I feel like starting this post with the classic Sesame Street sign-off.
This book was brought to you by the letter G.
Because how can I not, when the memoir Glory Guitars, by Gogo Germaine, is being published by University of Hell Press' Greg Gerding, with cover art by Joel Amat Güell, author photos by Glenn Ross, and interior design graced by my own Gs*? The number of Gs in that list makes me so giddy that I want to go through the entire interior of the book and count all the Gs in it. But that would be weird.
Sesame Street is a strange reference, of course, when you're talking about a book crammed full of sex, drugs, and punk rock. University of Hell describes the book as the "memoir of a ’90s teenage punk rock grrrl." It's a power-chord-fueled joyride full of personality and wit (gee, that sounds like a blurb)—and toward the beginning of this year, Greg reached out to me about designing its interior. Now, interior design doesn't sound anywhere near as fun a project as cover design, but this one was a blast. It was way more than laying paragraphs of text down on the page. Greg wanted the interior design to match the edge and energy of the book and provided me with super fun illustrations that I could use throughout and loads of freedom for experimenting with how to use them.
The cover design was done, as I mentioned before, by Joel Amat Güell, and it's drop-dead perfect.
A lot of Joel's elements from that cover were given to me in individual, black and white form.
Teenage haunts are havens for illicit activity that are hidden in plain sight; they often have short names easily whispered in a pinch. The Ditch. The Dam. The Path. I knew the Path was a hard place the day one of the skaters shot a new girl at school with a duck gun as his friends erupted in laughter. I was horrified, but the fact that I didn’t do anything to help still haunts me.
There was the Starlite, the downtown punk club as shitty as its glittery aspirational name suggests. It hosted many of my friends’ bands, touring acts, and it even hosted an impromptu show in the parking lot featuring ALL, former members of the Descendents. Plus, the occasional party where girls wrestled in kiddie pools of Jell-O.

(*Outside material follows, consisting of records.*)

These calculated values have been blurred a little, so none is exact.

In the case of Ge on (110) Si with Be substitution for either Ge or Si at the interface (impurity sheet density 0.8×10¹⁴ cm⁻²), the segregation energy from bulk Si from approximate r2SCAN is about -1.21 eV.
The table lists the approximate r2SCAN impurity segregation energy (interface minus bulk GaAs) for Si in place of Al or Ga at the interface of Al0.25Ga0.75As on GaAs(001) (0.78×10¹⁴ per cm²) as about 0.00 eV.
The short answer is that the approximate r2SCAN segregation energy from bulk Si for Mg incorporated on Ge or Si sites at the boundary between the Si0.5Ge0.5 layer and the underlying Si(001) (impurity sheet density 1.69×10¹⁴ cm⁻²) (remark: the alloy is an ordered stand-in) is about -0.48 eV.
For substitutional B on the Al, Ga or In site at the In0.5Al0.5P/In0.5Ga0.5P(001) heterointerface (impurity sheet density 1.55×10¹⁴ cm⁻²), the approximate HSE06 impurity segregation energy (interface minus bulk In0.5Al0.5P) is about -0.09 eV.
Note that the approximate r2SCAN impurity segregation energy (interface minus bulk Al0.25Ga0.75N) for Al0.25Ga0.75N on GaN(0001) with Cl incorporated interstitially at the interface (impurity sheet density 2.85×10¹⁴ cm⁻²) (remark: a nearly equal site gives another shift) is 0.0 eV.
For N substituting for Ge or Si at the Si/Si0.75Ge0.25(001) interface (impurity sheet density 1.66×10¹⁴ cm⁻²) (remark: another sort of site lies lower; the alloy is an ordered stand-in; a nearly equal site gives another shift), the approximate r2SCAN impurity segregation energy (interface minus bulk Si0.75Ge0.25) is 0.02 eV.
Approximate HSE06 | substitutional Fe on the Al or Ga site at the Al0.25Ga0.75N/GaN(0001) heterointerface (impurity sheet density 2.85×10¹⁴ cm⁻²) | impurity segregation energy (interface minus bulk Al0.25Ga0.75N) | about -0.1 eV
Going by approximate HSE06, the impurity segregation energy (interface minus bulk Si0.75Ge0.25) for Tl incorporated on Ge or Si sites at the boundary between the Si0.75Ge0.25 layer and the underlying Si(110) (impurity sheet density 1.19×10¹⁴ cm⁻²) (remark: the alloy is an ordered stand-in) should be about 0.04 eV.
Within the approximate r2SCAN approximation, the impurity segregation energy (interface minus bulk GaAs) for the Cu interstitial at the interface between GaAs and the Ge(110) substrate (impurity sheet density 1.46×10¹⁴ cm⁻²) (remark: another sort of site lies lower) takes the value about -0.24 eV.
With the approximate r2SCAN functional, the impurity segregation energy (interface minus bulk Si0.75Ge0.25) for Tl incorporated on Ge or Si sites at the boundary between the Si0.75Ge0.25 layer and the underlying Si(001) (impurity sheet density 1.69×10¹⁴ cm⁻²) (remark: the alloy is an ordered stand-in) works out to about 0.07 eV.

Approximate values: calculated results with some random noise added.

The binding energy for neutral defects (energy released on pairing) for a vacancy on the O sublattice next to a La-on-Zr substitution in zircon (O$_4$SiZr), according to approximate HSE06, is about 3.21 eV.
Based on approximate HSE06, the double acceptor level (1-/2-) below E$_c$ for a Si-on-Y substitution next to an Al-on-Y substitution in cubic O$_3$Y$_2$ (Ia-3) (remark: some electrons of Al_Y–Si_Y(-2) may be the host's own) is estimated at about 0.20 eV.
The approximate HSE06 + SOC prediction for the valence band offset E$_v$(first layer) − E$_v$(second layer) of Al0.375Ga0.625P0.5Sb0.5/In0.0625Al0.75Ga0.1875As0.5P0.5 on GaAs(110) is 0.84 eV.
Entry for interstitial F at the GaAs/Ge(001) interface (1.55×10¹⁴ per cm²): approximate r2SCAN solute segregation energy ΔE$_{seg}$ referenced to a bulk-like site in Ge = about -0.49 eV.
Density functional theory with approximate r2SCAN (VASP, relaxed, force limit: 0.01) puts the segregation energy relative to the bulk for Ga for Ge in plane 2 (site 5, with 3 Ge and 1 Si as neighbours) at a contact of amorphous Ti0.50(Si,Ge)0.50 on Si0.5Ge0.5, wide sample 9 at about -0.3 eV.
In this work, the solute segregation energy ΔE$_{seg}$ referenced to a bulk-like site in Si for Zn in place of Ge or Si at the interface of Si0.5Ge0.5 on Si(110) (0.6×10¹⁴ per cm²) (remark: the alloy is an ordered stand-in) at the approximate r2SCAN level is about -0.47 eV.
Property: binding energy for C$_{N}$ (q = 0) + V$_{N}$ (q = +1) ⇌ (C$_{N}$-V$_{N}$) (q = +1) (energy released on pairing); system: a vacancy on the N sublattice next to a C-on-N substitution in sinoite (N$_2$OSi$_2$) (remark: C_N–v_N(+1) can rearrange into a lower defect; C_N–v_N can rearrange into a lower defect; v_N can rearrange into a lower defect); approximate PBE0 value: about -0.01 eV.
Applied to La on Zr's site next to Ti on Hf's site in HfZrO4 (Pc, an ordered alloy), approximate r2SCAN gives the triple acceptor level (2-/3-) above E$_v$ as about 4.1 eV.
The table lists the approximate HSE06 transition level (0/3-) below E$_c$ for a Lu-on-Hf substitution next to a C-on-O substitution in monoclinic HfO$_2$ (P2$_1$/c) as about 2.27 eV.
With the approximate HSE06 functional, the band offset shift (AlAs − GaAs) for substitutional Bi on the As site at the AlAs/GaAs(001) interface (1.56×10¹⁴ per cm²) works out to about 0.02 eV.
The approximate HSE06 donor level (1+/0) below E$_c$ for a N-on-O substitution next to a B-on-Si substitution in quartz (O$_2$Si) (P3$_2$21) is 5.16 eV.
With the approximate dielectric-dependent hybrid + SOC functional, the valence band offset E$_v$(first layer) − E$_v$(second layer) for KTaO$_3$/NaTa$_x$Nb$_{1-x}$O$_3$ (x = 0.5), coherently strained to (001)-oriented KTa$_{0.25}$Nb$_{0.75}$O$_3$ works out to about -0.23 eV.
Going by approximate r2SCAN+rVV10, the work of separation (WoS) for P21/c La2Si2O7(001) on Pnma GeS(100) should be about 0.29 J m⁻².
The approximate r2SCAN result for the grain boundary segregation energy for the lowest-energy site of Fe in Ru at 800 K is -0.7 eV.
The grain boundary segregation energy for the lowest-energy site that approximate r2SCAN assigns to the Au(Bi) alloy at 750 K is about -0.51 eV.
For a N-on-O substitution next to a Ca-on-Hf substitution in baddeleyite-type HfO$_2$, the double donor level (2+/1+) above E$_v$ expected from approximate PBE0 is about 1.7 eV.

These calculated values have been blurred a little, so none is exact.

Based on approximate PBE0, the trap level Et − Ev (4+/3+) for a nearest-neighbor N_{O}–Si_{Hf} pair in zircon-type hafnium(IV) silicate (remark: N_O–Si_Hf(+4) may not be converged) is estimated at about 0.30 eV.
In the approximate LDA (Quantum ESPRESSO, on a learned potential's structure) description of a Σ5(210) Cu GB with S_Cu at the compressed site, the energy of segregation per defect is about -1.13 eV.
Checked the approximate HSE06 + spin-orbit coupling conduction band offset Ec(Hg0.25Mg0.75S) − Ec(MgS) for a MgS/HgxMg1−xS (x = 0.25) heterostructure, pseudomorphic on GaAs(001) and got -0.98 eV.
Property: conduction band offset Ec(HfNI) − Ec(GaS); system: monolayer HfNI stacked on monolayer GaS; approximate r²SCAN+rVV10 with HSE06 band edges value: about -0.17 eV.

Machine-learning estimates, not calculations

CuAu-I ordered InGaAs2, Na_In substitutional defect directly beside one La atom in place of a host In atom, an ordered alloy
functional: surrogate HSE06
energy gain upon La_In(0) + Na_In(0) → La_In–Na_In(0): 0.15 eV

fluorite CaF2, Mn_Ca-F_i pair
functional: ML-predicted HSE06
neutral complex dissociation energy: 2.46 eV

bixbyite In2O3 (space group Ia-3), F_O substitution paired with tantalum replacing an indium atom
functional: ML-predicted HSE06
binding energy (positive if they attract) (between neutral defects): -0.84 eV

AlN, complex formed by an indium-on-aluminum substitution and a vanadium interstitial
functional: ML-DFT-HSE06
binding energy (positive if they attract) (In_Al(0) + vanadium_i(-1) → In_Al–vanadium_i(-1)): 0.54 eV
Machine-learning estimates, not calculations

crystal; functional; remark; W_sep [J m-2]
CuGaSe2(110) covered by TiIr3(110); ML-estimated r2SCAN+rVV10; this method failed a lab check: work of separation; 2.7
Bi2SiO5(110) covered by CaTiO3(010); ML-estimated r2SCAN+rVV10; -; 1.2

Machine-learning estimates, not calculations

According to surrogate HSE06, the P-C pair (P_O–C_i) in rock-salt magnesium oxide (remark: shallow levels aren't counted) has a charge-state transition level (5+/4+) referenced to the VBM of 0.24 eV.
According to ML-predicted HSE06, the F-Pt pair (F_C–Pt_C) in 4H-silicon carbide (remark: shallow levels aren't counted) has a charge-state transition level (+/0) referenced to the VBM of 1.91 eV.
At the surrogate HSE06 level, the Mo-F pair (Mo_Y–F_i) in cubic yttrium oxide (remark: shallow levels aren't counted) shows a charge-state transition level (0/−) referenced to the VBM of 4.25 eV.
According to ML-estimated HSE06, the Mo-P pair (Mo_Al–P_Al) in θ-alumina (remark: shallow levels aren't counted) has a charge-state transition level (4+/3+) referenced to the VBM of 1.12 eV.
At the ML-HSE06 level, the P-Cu pair (P_Si–Cu_i) in alpha-quartz silica (P3_221, no. 154) (remark: shallow levels aren't counted) shows a charge-state transition level (2+/0) referenced to the VBM of 3.85 eV.
According to ML-estimated HSE06, Cu on Ga's site next to Cu on Ga's site in β-Ga2O3 (C2/m) (remark: shallow levels aren't counted) has a charge-state transition level (−/2−) referenced to the VBM of 2.22 eV.
At the surrogate HSE06 level, the Al-Mn pair (Al_In–Mn_i) in zinc-blende indium phosphide (F-43m, no. 216) (remark: shallow levels aren't counted) shows a charge-state transition level (+/0) referenced to the VBM of 1.03 eV.
According to estimated HSE06, the In-Sn pair (In_Hf–Sn_Hf) in o-hafnium oxide (Pca2_1, no. 29) (remark: shallow levels aren't counted) has a charge-state transition level (−/3−) referenced to the VBM of 4.77 eV.
According to ML-estimated HSE06, the Ge-Sn pair (Ge_Al–Sn_Al) in wurtzite aluminum nitride (remark: shallow levels aren't counted) has a charge-state transition level (2+/0) referenced to the VBM of 3.91 eV.
According to surrogate HSE06, the Sr-Cr pair (Sr_Zr–Cr_i) in monoclinic zirconia (P2_1/c, no. 14) (remark: shallow levels aren't counted) has a charge-state transition level (−/2−) referenced to the VBM of 4.36 eV.
At the estimated HSE06 level, the C-O pair (C_i–O_i) in diamond (carbon) (remark: shallow levels aren't counted) shows a charge-state transition level (+/0) referenced to the VBM of 1.23 eV.
At the ML-estimated HSE06 level, Mn in an interstitial position neighboring Zn-site K in zinc blende ZnSe (F-43m) (remark: shallow levels aren't counted) shows a charge-state transition level (2+/+) referenced to the VBM of 0.48 eV.
According to ML-predicted HSE06, the H-Sr pair (H_Si–Sr_Si) in diamond cubic silicon (Fd-3m, no. 227) (remark: shallow levels aren't counted) has a charge-state transition level (0/−) referenced to the VBM of 0.62 eV.
At the ML-HSE06 level, the Ag-Re pair (Ag_Si–Re_Hf) in zircon-type hafnium silicate (remark: shallow levels aren't counted) shows a charge-state transition level (3+/2+) referenced to the VBM of 0.19 eV.
At the ML-predicted HSE06 level, Nb on Ti's site next to interstitial Cr in rutile TiO2 (P42/mnm) (remark: shallow levels aren't counted) shows a charge-state transition level (2+/+) referenced to the VBM of 2.91 eV.
According to surrogate HSE06, the Li-vacancy pair (Li_Ca–V_Ca) in fluorite calcium fluoride (remark: shallow levels aren't counted) has a charge-state transition level (−/2−) referenced to the VBM of 2.32 eV.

Machine-learning estimates, not calculations

- beta-Ga2O3 (C2/m), Hf on Ga's site next to interstitial Li: ML-predicted HSE06 binding energy, neutral complex from neutral partners -0.39 eV
- hexagonal GaN, interstitial Ni atom and one Zn atom in place of a host Ga atom on neighbouring sites: estimated HSE06 binding energy for all-neutral constituents 2.49 eV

The memories of such parties and locations are often mysterious. I have a hazy memory of participating in Jell-O wrestling at the Starlite but can’t be sure. It happened during Corinne’s and my wrestling phase, a brief period when we couldn’t even be together without her getting an evil glint in her eye before thrashing me on whatever PBR-soaked carpet or viscid floor we were on. I have a glimpse of a memory of the Starlite, and looking down to see my white tee soaked in syrupy red. I have another piece of a memory of making out with a skater boy, Shane, in the back of a crashing car. Kitty was backing out and lodged the car into a pole.